Thoughts on GnuPG and automation
Hans of Guardian
hans at guardianproject.info
Tue Mar 3 14:29:38 CET 2015
On Feb 27, 2015, at 3:09 PM, Peter Lebbing wrote:
> On 27/02/15 12:02, Hans-Christoph Steiner wrote:
>> For example, I think that
>> `gpg --json` is great idea. I ended up using a Java wrapper of GPGME, which
>> is in turn a wrapper of GnuPG. I think it makes a lot more sense to have `gpg
>> --json` as the parseble interface, then implement a GPGME-style framework in
>> each language (Python, Java, etc).
> I'd say the JSON interface could just be an additional set of functions in
> GPGME; and GPGME simply talks the old colon-separated protocol to the gpg
> binary. You can't just take out the colon-separated protocol, and that protocol
> has all the information. You could simply have GPGME reformat the output.
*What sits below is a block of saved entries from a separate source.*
Simulation summary

Task: estimate the r²SCAN with HSE06 band edges result for the Sc₃In–AlGaN₂(0001) interface (remark: this method failed its lab check).
Answer: electron barrier 1.81 eV and hole barrier 2.37 eV

Q: What does r²SCAN+rVV10 with HSE06 band edges give for Fm-3m NiSi₂(110) on a Cmcm Ta₃N₅(001) substrate (remark: this method failed a lab check: a barrier's change between two metals on one substrate)?
A: The electron barrier is 0.95 eV and the hole barrier is 1.28 eV.

Q: What does r²SCAN with HSE06 band edges give for the Au₃Cu–CdS(000-1) interface (remark: this method failed its lab check)?
A: The electron barrier is 0.45 eV and the hole barrier is 1.72 eV.

Task: estimate the r²SCAN+rVV10 with HSE06 band edges result for P63/mmc Sr(10-11) on P-4m2 Si3Ge(210) [diamond structure (310)] (remark: this method failed a lab check: a barrier's change between two metals on one substrate).
Answer: electron barrier 0.53 eV and hole barrier 0.30 eV

Task: estimate the r²SCAN+rVV10 with HSE06 band edges result for P6₃/mmc Ru₂B₃(10-12) on a Pmc2₁ ScAlN₂(010) [wurtzite (10-10)] substrate (remark: this method failed a lab check: a barrier's change between two metals on one substrate).
Answer: electron barrier 2.01 eV and hole barrier 2.20 eV

Q: What does r²SCAN+rVV10 with HSE06 band edges give for C2/c Cu₆Sn₅(100) on a R-3c ScBO₃(10-14) substrate (remark: this method failed a lab check: a barrier's change between two metals on one substrate)?
A: The electron barrier is 2.02 eV and the hole barrier is 4.30 eV.

Q: What does r²SCAN with HSE06 band edges give for Ni2Si on Si(111), with segregated Ir (remark: this method failed its lab check)?
A: The electron barrier is 0.39 eV and the hole barrier is 0.73 eV.

Q: What does r²SCAN+rVV10 with HSE06 band edges give for baddeleyite-type HfO₂(111) with a Sr(111) overlayer?
A: The electron barrier is 0.94 eV.

Task: estimate the r²SCAN with HSE06 band edges result for the NbAl₃–Ga₂AsSb(001) interface (remark: this method failed its lab check).
Answer: electron barrier 0.06 eV and hole barrier 0.36 eV

Q: What does r²SCAN+rVV10 with HSE06 band edges give for Fm-3m Cu(110) on a R3m RbIO₃(11-20) substrate (remark: this method failed a lab check: a barrier's change between two metals on one substrate)?
A: The electron barrier is 0.52 eV and the hole barrier is 3.07 eV.

Task: estimate the r²SCAN+rVV10 with HSE06 band edges result for P6₃/mmc V₂AlC(0001) on an I4/m XeIF₇(112) substrate (remark: this method failed a lab check: a barrier's change between two metals on one substrate).
Answer: electron barrier 1.85 eV and hole barrier 2.85 eV

Q: What does r²SCAN with HSE06 band edges give for the TiOs–ZnO(0001) interface (remark: this method failed its lab check)?
A: The electron barrier is -0.68 eV and the hole barrier is 3.18 eV.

First-principles data

[HSE06] SrCu6HgIn6O14 [R-3]: magnetic moment = 0.0 μ_B/atom
[r2SCAN] Pt2Zn(0 0 1) surface [No. 62]: surface energy = 1.7 J/m^2
[HSE06] CN3SrTh3 [No. 221]: average volume per atom = 18 A^3/atom
[r²SCAN+rVV10] Te3V [No. 63]: site magnetic moment (max.) = 1.06 Bohr magnetons, net magnetization = 0.00 T, absolute value of the spin polarization at EF = 0.00 %, energy change from FM to the most stable non-FM ordering = -19 meV per magnetic atom
[r2SCAN] Sc2SbS [Pnma], (210) surface: surface energy = 1.0 J/m^2
[r2SCAN] AsGaIr2(1 0 1) surface [No. 31] (remark: on the As side of (101), next to Ir): kinetic barrier to dissociative adsorption of CH4 gas with the r2SCAN meta-GGA = 0.85 eV, ETS for CH4 dissociation in r2SCAN = 0.85 eV, r2SCAN dissociative adsorption energy of CH4 (adjacent fragments) = 0.59 eV
[r2SCAN] La2O3S2Si(1 3 0) surface [No. 87]: surface energy = 0.8 J/m^2
[r2SCAN] titanium dioxide (TiO2) [No. 63], (0 0 1) slab: VBM depth below vacuum = 7.2 eV; vs expt.: TiO2 (P42/mnm): ionisation energy 7.36 eV (single crystal, (001) face, photoelectron spectroscopy)
[r2SCAN] Rb2MgH4 [Pnma]: magnetic moment = 0.0 μ_B/atom
[r2SCAN] CuRu [No. 227]: magnetic moment = 0.4 μ_B/atom
[r²SCAN+rVV10] F7HfNi [No. 4]: shear modulus = 54 GPa, Young's modulus = 128 GPa
[PBEsol] BCRe2 [No. 164]: bulk modulus B0 = 408 GPa
[r2SCAN] Al2BeN4Si [No. 82], interstitial hydrogen (H_i): E_bind (single H interstitial) = -2.86 eV, excess volume of the cell with one added H atom over the pristine cell = 5.5 Å^3, ΔM_tot of the cell on adding one H atom = 1 Bohr magnetons
[r2SCAN] GeN25Sc27 [No. 99]: heat of formation = -2.1 eV atom⁻¹
[r2SCAN] Ir7Si4 [No. 166]: bulk modulus B0 = 271 GPa
[r2SCAN] NiPt2 [No. 164]: shear modulus = 91 GPa, Young's modulus = 242 GPa
[HSE06] Na26Nb7O32Sc [No. 1]: calculated band-gap energy = 4.3 eV
[r2SCAN] HfN2Sr [No. 33]: heat of formation = -1.6 eV atom⁻¹
[r²SCAN+U] Ni2O8Te3 [No. 15]: magnetic moment = 0.0 μ_B/atom
[r2SCAN] Pt5Zn3(0 1 0) surface [No. 65]: surface energy = 1.8 J/m^2
[r2SCAN] AgO6VW [No. 2], gap: HSE06, wavelength: 380, thickness: 500: calculated Kane parameter Ep for the transition across the lowest direct bandgap = 0.01 eV
[r²SCAN+rVV10] PbSn7Te8 [No. 225]: heat of formation = -0.3 eV atom⁻¹
[r²SCAN+U] YFe2O5 [Cmc21]: bulk modulus B0 = 95 GPa
[r2SCAN] Li3LuN2 [No. 206]: average volume per atom = 11 A^3/atom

Computed values

rVV10 gives a neutral S vacancy (site 2 of 3) in Pt4S3Te5 [P3m1] (36-atom cell, from the pure elements) a ΔE_f of 1.51 eV.
HLE17 predicts that the (100) facet of Ba2CaS3 (barium calcium sulfide) [Immm, no. 71] (8.6 Å thick layer) has a CBM depth below vacuum of 1.97 eV.
vdW-DF3-opt2 predicts that the (11-20) Ga3AlN2P2 surface [R3m, no. 160] (8.8 Å thick layer) has a CBM depth below vacuum of 4.85 eV.
MACE-MPA-0 (machine-learned potential) predicts that a neutral Cu vacancy (site 4 of 4) in Pt3Cu7 [P-1] (30-atom cell, Pt-rich) has a ΔE_f of 1.05 eV.
SOGGA gives the (010) surface of IrPTe [Pmn21] (14.7 Å film) a WF of 4.73 eV.
r2SCAN meta-GGA predicts that the (001) facet of Mg4VO5 (magnesium vanadium oxide) [I4/m, no. 87] (4.2 Å thick layer) (remark: not the ground state) has a largest on-site spin moment of 2.384 μ_B.
r2SCAN meta-GGA predicts that Nb at the Hf position in Sr2HfSnO6 (strontium hafnium tin oxide) [P21/c, no. 14] (sublattice concentration 1/4) has an a-axis length of 5.736 angstrom, a unit-cell parameter b of 5.754 angstrom, a c of 9.957 angstrom, a doped-site bond distance d_avg, averaged over the 6 nearest neighbours of 2.061 angstrom and a ΔV/V (per-atom volumes) of -0.267 %.
BEEF-vdW predicts that the (100) facet of Pt-Ni-Al compound PtNi3Al4 [I4/mmm, no. 139] (6.2 Å thick layer) (remark: doubtful: it includes the strain energy of another functional's geometry) has a surface energy of 1.50 J/m^2.
PET-MAD-S 1.6 (machine-learned potential) gives the Ca-Al-Ga compound Ca2Al3Ga5 [C222, no. 21] a bulk elastic modulus of 59 GPa.
HSE06 hybrid DFT gives a neutral H vacancy in CaZnPH [R-3m, no. 166] (supercell of 32 atoms) (remark: doubtful) a calculated widest DOS gap near the Fermi level E_F of 0.574 eV.
r²SCAN+SOC predicts that a neutral Pd vacancy in RuPt6Pd [P4/mmm] (32-atom cell) has a mean density of states in a window of roughly ±0.4 eV centred on E_F of 1.292 states/eV per atom.
HSE06 hybrid DFT predicts that NaBe4As3 (sodium beryllium arsenide) [P4/mmm, no. 123] has a calculated widest DOS gap near the Fermi level E_F of 0.757 eV and a calculated highest occupied to lowest unoccupied eigenvalue gap of 0.757 eV.
MS-PBEl gives ZrReSe4 (zirconium rhenium selenide) [C2/m, no. 12] a mean density of states in a window of roughly ±0.4 eV centred on E_F of 0.463 states/eV per atom.
PET-OMat-S (machine-learned potential) predicts that S substituting for P (next to 6 Nb) in Ta3Nb5As3P5 [P1] (1 in 10) has a substitutional energy of -0.12 eV.
DFT (PBEsol) gives neutral Ag on the Se site (3-fold site) in a sheet of AgBSe2 (supercell of 32 atoms) (remark: doubtful) an ionization energy of 4.36 eV.
r2SCAN meta-GGA gives Si at the Ge position in Zr5TaGe4 (zirconium tantalum germanide) [P4/m, no. 83] (sublattice concentration 1/12) an a-axis length of 7.074 angstrom, a c of 3.769 angstrom, a doped-site bond distance d_avg, averaged over the 9 nearest neighbours of 2.764 angstrom and a ΔV/V (per-atom volumes) of -0.339 %.
DFT (PBEsol) predicts that the (100) facet of CdHg2S3 (cadmium mercury sulfide) [Imm2, no. 44] (10.4 Å thick layer) has a calculated electronic band gap of 0.81 eV.
DFT (PBEsol) gives a neutral Cr-on-Pt antisite in CrPt [P4/mmm] (32-atom cell) (remark: not the ground state) a mean density of states in a window of roughly ±0.4 eV centred on E_F of 1.124 states/eV per atom, a spin polarization near the Fermi level of 14.05 %, a total spin moment m_s of the cell of 6.642 μ_B and a largest on-site spin moment of 0.862 μ_B.
DFT-LDA predicts that the (100) Ba4PI5 surface [C2/m, no. 12] (10.1 Å thick layer) (remark: doubtful: it includes the strain energy of another functional's geometry) has a surface energy of 0.12 J/m^2.
GAM predicts that a neutral vanadium vacancy (site 1 of 2) in V2Mn4GeSi [P4/mmm, no. 123] (supercell of 32 atoms) (remark: doubtful) has a mean density of states in a window of roughly ±0.4 eV centred on E_F of 0.658 states/eV per atom, a spin polarization near the Fermi level of -39.90 %, a total spin moment m_s of the cell of 13.04 μ_B and a largest on-site spin moment of 2.003 μ_B.
r2SCAN meta-GGA gives the (11-20) surface of Mn2AsSb [P-6m2] (7.5 Å film) a mean NN distance of 2.576 angstrom, a separation of the film's two opposite outermost atomic planes of 6.486 angstrom and a shortest interatomic contact of 2.516 angstrom.
DFT-LDA gives As at the Se position in GaPSe4 [P-42c, no. 112] (sublattice concentration 1/32) a calculated widest DOS gap near the Fermi level E_F of 0.892 eV and a calculated highest occupied to lowest unoccupied eigenvalue gap of 0.148 eV.
r²SCAN+rVV10 predicts that Sn at the Ge position (site 1 of 2) in Ge3Te4 [R-3m, no. 166] (sublattice concentration 1/12) has a mean density of states in a window of roughly ±0.4 eV centred on E_F of 0.501 states/eV per atom.
vdW-DF3-opt1 gives Sc substituting for As in Ag3AsO4 [P-43n] (1 in 4) a mean density of states in a window of roughly ±0.4 eV centred on E_F of 0.416 states/eV per atom.
rVV10 gives a two-dimensional (2D) nanosheet of NbVS5 (niobium vanadium sulfide) [P21/m, no. 11] (2-layer) a WF of 5.01 eV.
SCAN0 gives Ir2As2TeSe [P21] a median energy of optical excitations of 5.577 eV.
r2SCAN meta-GGA predicts that the (100) facet of Hf-In compound Hf2In5 [P4/mbm, no. 127] (5.1 Å thick layer) has a mean density of states in a window of roughly ±0.2 eV centred on E_F of 0.658 states/eV per atom.
r2SCAN meta-GGA gives the (100) facet of ZrNb2C2 (zirconium niobium carbide) [Immm, no. 71] (4.8 Å thick layer) a WF of 3.43 eV.
HISS predicts that the Rh-Ni-Zn-In compound Rh4NiZnIn2 [P4/mmm, no. 123] has a mean density of states in a window of roughly ±0.4 eV centred on E_F of 0.226 states/eV per atom, a spin polarization near the Fermi level of -18.86 % and a largest on-site spin moment of 1.460 μ_B.
HSE06 hybrid DFT predicts that TlInBr3 (thallium indium bromide) [R3, no. 146] has a calculated widest DOS gap near the Fermi level E_F of 2.329 eV and a calculated highest occupied to lowest unoccupied eigenvalue gap of 2.329 eV.
r2SCAN meta-GGA predicts that the (100) SrAu2SiSe4 surface [I222, no. 23] (13.1 Å thick layer) has an ionization energy of 5.72 eV.
HSE06 hybrid DFT predicts that W at the Sc position in Sc-Ni-Zn compound ScNiZn4 [Pmma, no. 51] (sublattice concentration 1/4) has a mean density of states in a window of roughly ±0.4 eV centred on E_F of 0.315 states/eV per atom.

> Unless you mean that you want to speak to the gpg binary yourself, without GPGME
> in between. In that, case, I simply think you might be on the wrong track, and
> should use a library. If GPGME itself is a problem because you don't know what
> platform you should compile for, like in Python, then the library could be
> re-implemented in pure Python instead of using a foreign function interface.
> The old calling conventions of the binary cannot change, otherwise you'd break
> everything that already depends on it. And adding multiple ways of doing the
> same thing in the gpg binary seems the wrong place; more code, more chance of
> bugs, etcetera. This is where libraries come in, to save you the burden of
> working with the gpg binary.
It is actually more difficult to wrap GPGME in Java than to have just rewritten GPGME in Java. GPGME is a fine API for C/C++, it is a bad API for other languages. You end up with an API that feels like a C API forced into the language, e.g. Java, python, etc. That makes for more coding mistakes because it feels foreign to the programmer. More mistakes means more security issues.